The left-invariant metric on $SU(2)$ is defined as $ds^2 = -2 \operatorname{Tr}( g^{-1} \mathrm{d} g \cdot g^{-1} \mathrm{d} g )$.
Let us choose the following group element parameterization:
$ g(\theta, \psi, \phi) = \exp( \psi \tau_3 ) \exp( \theta \tau_2 ) \exp( \phi \tau_3 ) $ where $ \tau_1 = \left( \begin{array}{cc} 0 & -\frac{i}{2} \\ -\frac{i}{2} & 0 \\ \end{array} \right) \quad\quad \tau_2 = \left( \begin{array}{cc} 0 & -\frac{1}{2} \\ \frac{1}{2} & 0 \\ \end{array} \right) \quad\quad \tau_3 = \left( \begin{array}{cc} -\frac{i}{2} & 0 \\ 0 & \frac{i}{2} \\ \end{array} \right) $ Matrices $\tau_i$ are realizations of $\mathfrak{su}(2)$ Lie algebra, i.e. $\left[ \tau_1, \tau_2 \right] = \tau_3$ and cyclic variants of that. With this representation
$ g(\theta, \psi, \phi) = \left( \begin{array}{cc} \cos \left(\frac{\theta }{2}\right) e^{-\frac{1}{2} i (\psi +\phi )} & \sin \left(\frac{\theta }{2}\right) \left(-e^{\frac{1}{2} i (\phi -\psi )}\right) \\ \sin \left(\frac{\theta }{2}\right) e^{-\frac{1}{2} i (\phi -\psi )} & \cos \left(\frac{\theta }{2}\right) e^{\frac{1}{2} i (\psi +\phi )} \\ \end{array} \right) $ Here $0 \le \theta 2\pi$, $0 \le \phi, \psi < 4 \pi$. Some algebra leads to
$ \mathrm{d}s^2 = \mathrm{d} \theta^2 + \mathrm{d} \phi^2 + \mathrm{d} \psi^2 + 2 \cos \theta \mathrm{d} \psi \mathrm{d} \psi = h_{i,j} \mathrm{d}x^i \otimes \mathrm{d}x^j $ Then the volume element is $\mathrm{d}V = \sqrt{\det h} \cdot \mathrm{d} \theta \, \mathrm{d}\psi \, \mathrm{d}\psi = \vert \sin\theta \vert \cdot \mathrm{d} \theta \, \mathrm{d}\psi \, \mathrm{d}\psi$. The volume of $SU(2)$ then is
$ \int_0^{2 \pi} \mathrm{d} \theta \int_0^{4 \pi} \mathrm{d} \phi \int_0^{4 \pi} \mathrm{d} \psi \cdot \vert \sin \theta \vert = (4 \pi)^2 $
We can now repeat this same process using $ g^{-4} \cdot \mathrm{d} g^4 = \sum_{k=0}^3 g^{-k} ( g \cdot \mathrm{d} g) g^k $ The algebra gets quite more involved, with
$ \sqrt{ \det \tilde{h} } = 8 \vert \sin \left(\frac{\theta }{2}\right) \cos ^3\left(\frac{\theta }{2}\right) \cos ^2 \left(\frac{\psi +\phi }{2}\right) k(\theta, \phi, \psi) \vert $ where $k(\theta, \phi, \psi) = (\cos (\theta -\psi -\phi )+\cos (\theta +\psi +\phi )+2 \cos (\theta )+2 \cos (\psi +\phi )-2)^2$.

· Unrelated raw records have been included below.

Computed values

strontium aluminum tantalate (R-3, rhombohedral); GGA-PBEsol; energy of formation: -3.20 eV per atom
GaAlO3 (R-3, rhombohedral); GGA-PBE (remark: doubtful: it includes the strain energy of another functional's geometry); energy of formation: -2.36 eV per atom
Mn2OTe (R-3m, rhombohedral); SCAN (remark: doubtful: it includes the strain energy of another functional's geometry); energy of formation: -0.83 eV per atom
ordered HgS0.5Te0.25Se0.25 (P-4m2, tetragonal); PET-OMat-S (machine-learned potential); energy of formation: -0.13 eV per atom
ScIn2AlO6 (R3, rhombohedral); vdW-DF-C09; energy of formation: -2.61 eV per atom
cubic GdNiSb; GGA-PBEsol; energy of formation: -0.93 eV per atom
ScGa3C (Pm-3m, cubic); DFT-LDA; energy of formation: 0.53 eV per atom
MgZn2S2Te (Imm2, orthorhombic); GGA-PBE; energy of formation: -0.80 eV per atom
Mg2AsI (P3m1, trigonal); DFT-LDA (remark: doubtful: it includes the strain energy of another functional's geometry); energy of formation: -0.89 eV per atom
ordered In0.4Ga0.4Al0.2N (I-4m2, tetragonal); PET-OMAD-S (machine-learned potential); energy of formation: -0.50 eV per atom
ordered Sn0.25Ge0.75S (C2/m, monoclinic); GGA-PBE (remark: doubtful: it includes the strain energy of another functional's geometry); energy of formation: -0.24 eV per atom
Cd6S3SeTe2 (P3m1, trigonal); GGA-PBEsol; energy of formation: -0.49 eV per atom
ordered Hf0.4Ti0.6N (R-3m, rhombohedral); PW91 (remark: doubtful: it includes the strain energy of another functional's geometry); energy of formation: -1.95 eV per atom
PdIrGeSi (Pm, monoclinic); GGA-PBEsol; energy of formation: -0.57 eV per atom
ordered InP0.6As0.4 (Imm2, orthorhombic); GGA-PBEsol; energy of formation: -0.20 eV per atom
Ba2BiTaO6 (P4/mmm, tetragonal); GGA-PBE; energy of formation: -2.40 eV per atom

Carrying out the integration
$ \int_0^{2 \pi} \mathrm{d} \theta \int_0^{4 \pi} \mathrm{d} \phi \int_0^{4 \pi} \mathrm{d} \psi \cdot \sqrt{ \det \tilde{h}} = 64 \pi^2 = ( 8 \pi )^2 $
As the consequence, according to your formula, $ \deg S = \frac{(8 \pi)^2}{(4 \pi)^2} = 4 $
So it turned out an heavy lifting exercise which confirm intuition behind Ryan's answer in comments.